I am not beyond bribery. I've bribed my kid with everything from pizza to ice cream to movie tickets in exchange for writing time. I take her to the park so she can run around, ride her bike, feed the geese or sit and read next to me, all so I can write and read for a while. I've trained her to sit and play while I teach a class. It's how so many of my students met my daughter. I've taken her to readings and events and even workshops I've taken. We do what we have to do to make this life happen.

No, it's not easy. It's hard work, but if it matters, if it's important, you'll figure out a way to do it. You have to!

And it helps to know you're not alone.
  • VIDA: Women in Literary Arts is a renowned research-driven organization whose mission is to increase critical attention to contemporary women's writing as well as further transparency around gender equality issues in contemporary literary culture. They offer articles and information specific to women writers, including moms.
  • In her blog, Jennifer Givhan interviews successful contemporary women writers who are also moms.
  • And check out Babble.com for a list of the top 100 mom bloggers of 2012.
  • MomWriters.com MomWriterstm is a community of professional and new writers who face the unique challenges of writing with children underfoot.

If you want to write, please figure out a way to do it. And, please, please, please, don't use your kids as an excuse not to. Use them as an excuse to do it! To write and share your stories and poems and essays and blogs! We don't need any more people who resent their kids because they felt like they had to stop living and dreaming once they became parents.
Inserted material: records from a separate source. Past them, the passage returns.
BaSn2O3 in C2/c, (110) surface, 5.0 Å film by DFT-PBEsol → ionization potential 4.69 eV
(101)-oriented tetragonal Ru2WTa3 surface in P4/mmm, 9.0 Å thick film by PBEsol+DMFT → calculated band gap E_g 0.00 eV
monoclinic Sc10Sb5As3Se2 in Pm by HISS → V/N 22.8 Å^3/atom
rhombohedral diarsenic tritelluride, freestanding sheet, layer count 2 by PBEsol+D3 → electron affinity (EA) 4.28 eV
W2Rh3Zn in P4/mmm, neutral W-on-Zn antisite, 24-atom cell by r2SCAN+SOC → DOS within ~0.4 eV of E_F 0.459 states/eV per atom
orthorhombic SnHgSr in Cmc21, neutral Hg vacancy (V_Hg), 24-site supercell by DFT-HSE06 → DOS within ~0.4 eV of E_F 0.257 states/eV per atom
KAgCO3 in Ibca, F substituting for O (4-fold site), 1 in 12 by r2SCAN+D3(BJ)-ATM → substitution energy E_sub 1.15 eV
trigonal Ti6NO2 in P-31m by DFT-r2SCAN → DOS within ~0.2 eV of E_F 0.634 states/eV per atom
brownmillerite-type C2A, substitutional Na impurity at the Al site (Na_Al) (4-fold site), substitution level 1/8 by AM05 (remark: doubtful: the moment doesn't fit the electron count, so bands are partly filled on this k-mesh) → total spin magnetic moment of the cell 1.778 μ_B, largest local magnetic moment (spin contribution) 0.398 μ_B
Rb2SrSn2Se4 in C2/m by DFT-r2SCAN → V/N 33.4 Å^3/atom
rhombohedral Cu6Ag in R-3, substitutional Zn impurity at the Ag site (Zn_Ag), substitution level 1/4 by DFT-PBEsol → DOS within ~0.4 eV of E_F 0.297 states/eV per atom
triclinic Sc3Lu5C6 in P1 by AM05 (remark: doubtful: the result may have an error that comes from the set-up or the analysis) → average electron effective mass 0.27 m₀
tetragonal iron orthovanadate (FeVO4) in I-4m2, substitutional Cl impurity at the O site (Cl_O), substitution level 1/16 by DFT-HSE06 → calculated largest E_g near the Fermi energy 1.720 eV, calculated gap between the highest occupied and lowest unoccupied levels 0.866 eV, total spin magnetic moment of the cell 0.999 μ_B, largest local magnetic moment (spin contribution) 4.104 μ_B [lab value: undoped FeVO4 (phase I, P-1): band gap = 2.1 eV]
(110)-oriented monoclinic In4Au5Ni surface in C2/m, 11.8 Å thick film by SG4 (remark: doubtful: it includes the strain energy of another functional's geometry) → surface energy per unit area 0.87 J/m²
Sc3FeSi3 in C2/m, Hf substituting for Sc (10-fold site), 1 in 18 by HISS → DOS within ~0.4 eV of E_F 0.369 states/eV per atom
Fe2RhAu in I4/mmm, (100) surface, 3.8 Å film by MS-B86bl → calculated band gap E_g 0.00 eV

And if your partner doesn't support your writing, I think you have some real sitting with yourself to do. I'm not telling you to leave him (or her). I mean, who the f*ck am I to tell you to walk out of a relationship? What I am saying is that not pursuing your dream of writing will probably have some seriously detrimental effects, the least of which is resenting your partner and anyone else who is standing in your way. And then hating everyone who is doing the writing you wish you had.